Egorova becomes a sparrow, a spy trained to seduce their targets with sex and desires to get information. She is assigned to get close to a CIA agent and learn the identity of a Russian mole feeding him information, and soon finds herself wrapped up in a world of torture and double-crossing.
For what it's worth, Lawrence delivers a dedicated performance — her character, unfortunately, is trained to be stoic and emotionless, which leaves audiences with a dull lead character that's hard to get emotionally invested in. Other characters like the CIA agent Nate Nash, played by Joel Edgerton, are at least allowed a slight bit of emotion, though virtually everyone in the movie delivers their lines as if they're hooked to a polygraph and afraid of getting caught in a lie.
And as you'd might expect with a bunch of English and American actors trying to play Russians, the accents are also wildly inconsistent. Lawrence's frequently dips in and out, while Jeremy Irons as General Vladmir Korchnoi is barely trying.
The good thing about being an audience member in a thriller is that you often know things that other characters don't know, and the other characters not knowing those things is what drives the plot forward and creates suspense.
"Red Sparrow" struggles to build suspense because both sides, the Russians and the Americans, already knows everything that's going on. A secret Russian meeting — the Americans already know. The Americans planning a sting operation — the Russians already know. There are some parts in the film that cause the audience to wonder what side Egorova is working for, which is the whole point of the film.
Did she kill the guy to save the American because she's working with the Americans, or did she do it so she could build trust with the American to extract secrets because she's working with the Russians? These moments, however, are bogged down with a long, stale runtime and the typical behind-the-scenes flashback reveal at the end that feels less developed than most.
Though based on the 2013 book by the same name, the movie's relevance, given current Russian-American relations and social movements, can't go without note. In an interview, Lawrence described "Red Sparrow" as "the perfect movie" for the #MeToo movement, and while there are strong themes of the power of sexual dominance and consent, particularly with a couple of scenes and lines of dialogue, the actress' claims are exaggerated.

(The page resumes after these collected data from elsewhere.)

Simulation summary

Ni5Pd4 (I4/mmm) was studied in r²SCAN, where its energy of formation equals 0.0 eV/atom.
InGeTe(0001) surface (R$\bar{3}$m) was studied in r²SCAN, where its surface energy equals 0.0 J/m2.
Ni$_2$N (P4/mmm) was studied in r2SCAN+rVV10, where its volume equals 9 Å³/atom.
The (100) surface of Ti2Cu3 (P4/nmm) was studied in r2SCAN+rVV10, where its work function equals 4.0 eV.
WFe (Pm$\bar{3}$m) was studied in r²SCAN, where its ratio of the second-greatest to the greatest of the three principal plasma energies equals 1, its share of sunlight that a flat surface absorbs equals 38 %, its transmittance of daylight through a film 10 nm thick equals 25 %, its plasmonic quality −ε1/ε2 at 633 nm equals 0.00, its reflectance at 633 nm equals 52 % and its contrast of the reflectance between polarisations at 633 nm equals 0 points.
Within r2SCAN+rVV10, Al$_2$Sn$_4$O$_{10}$(O$_2$) (P$\bar{1}$) is found to have a theoretical band gap of 2.2 eV.
Within r²SCAN, MgZnS$_2$ (Pna2$_1$) is found to have a shear modulus of 26 GPa and a Young's modulus of 70 GPa.
Within r²SCAN, Sr2Ir2Cu (Immm) is found to have a bulk modulus of 89 GPa.
Gd$_3$Ir$_7$B$_2$ (R$\bar{3}$m) was studied in r²SCAN, where its density equals 16.06 g/cm³, its energy above competing phases equals 31 meV/atom, its cohesive energy equals 6.96 eV/atom and its states at Fermi level equals 0.81 per eV per atom.
Within r2SCAN+rVV10, AgBiP$_2$S$_6$ (P$\bar{1}$) is found to have a shear modulus of 18 GPa and a Young's modulus of 44 GPa.
Within r²SCAN, the (0001) surface of Ca4Bi2O9 (P-3c1) is found to have a surface energy of 0.9 J/m2.
Within r2SCAN+rVV10, Cu$_2$Te$_3$ (C2/m) is found to have a volume of 23 Å³/atom.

Computed values

Ba3Al2F12 [Pnnm] was studied in r2SCAN meta-GGA, where its elastic stiffness constant C11 equals 116 GPa, its elastic stiffness constant C12 equals 36.2 GPa, its elastic stiffness constant C13 equals 33.0 GPa, its elastic stiffness constant C22 equals 115 GPa, its elastic stiffness constant C23 equals 44.9 GPa and its elastic stiffness constant C33 equals 134 GPa.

Egorova's body "belongs to the state," as she's told at "whore school," but she only momentarily resists that notion before embracing it because her life depends on it. As the movie drifts more into head games and cat-and-mouse chases, the sexual aspect mostly fades into one or two gratuitous sex scenes. By the end, Egorova gets her revenge and proves she's more than just a honey-pot, but to call this a guiding light for a culture shift in the awareness of sexual assault is misleading.
What the movie is is graphic, with brutal violence and pain ever-present. With the mindset that if you can't do your job, you're terminated, if someone on-screen isn't bleeding, they're being tortured.
Occasional moments of intrigue and a strong cast unfortunately can't save this movie when those moments are scattered throughout a plot devoid of suspense and that cast is producing lifeless acting. There's little entertainment value to "Red Sparrow." Instead of a thrilling story of espionage and deception, we get a movie as cold and painful as a Russian winter.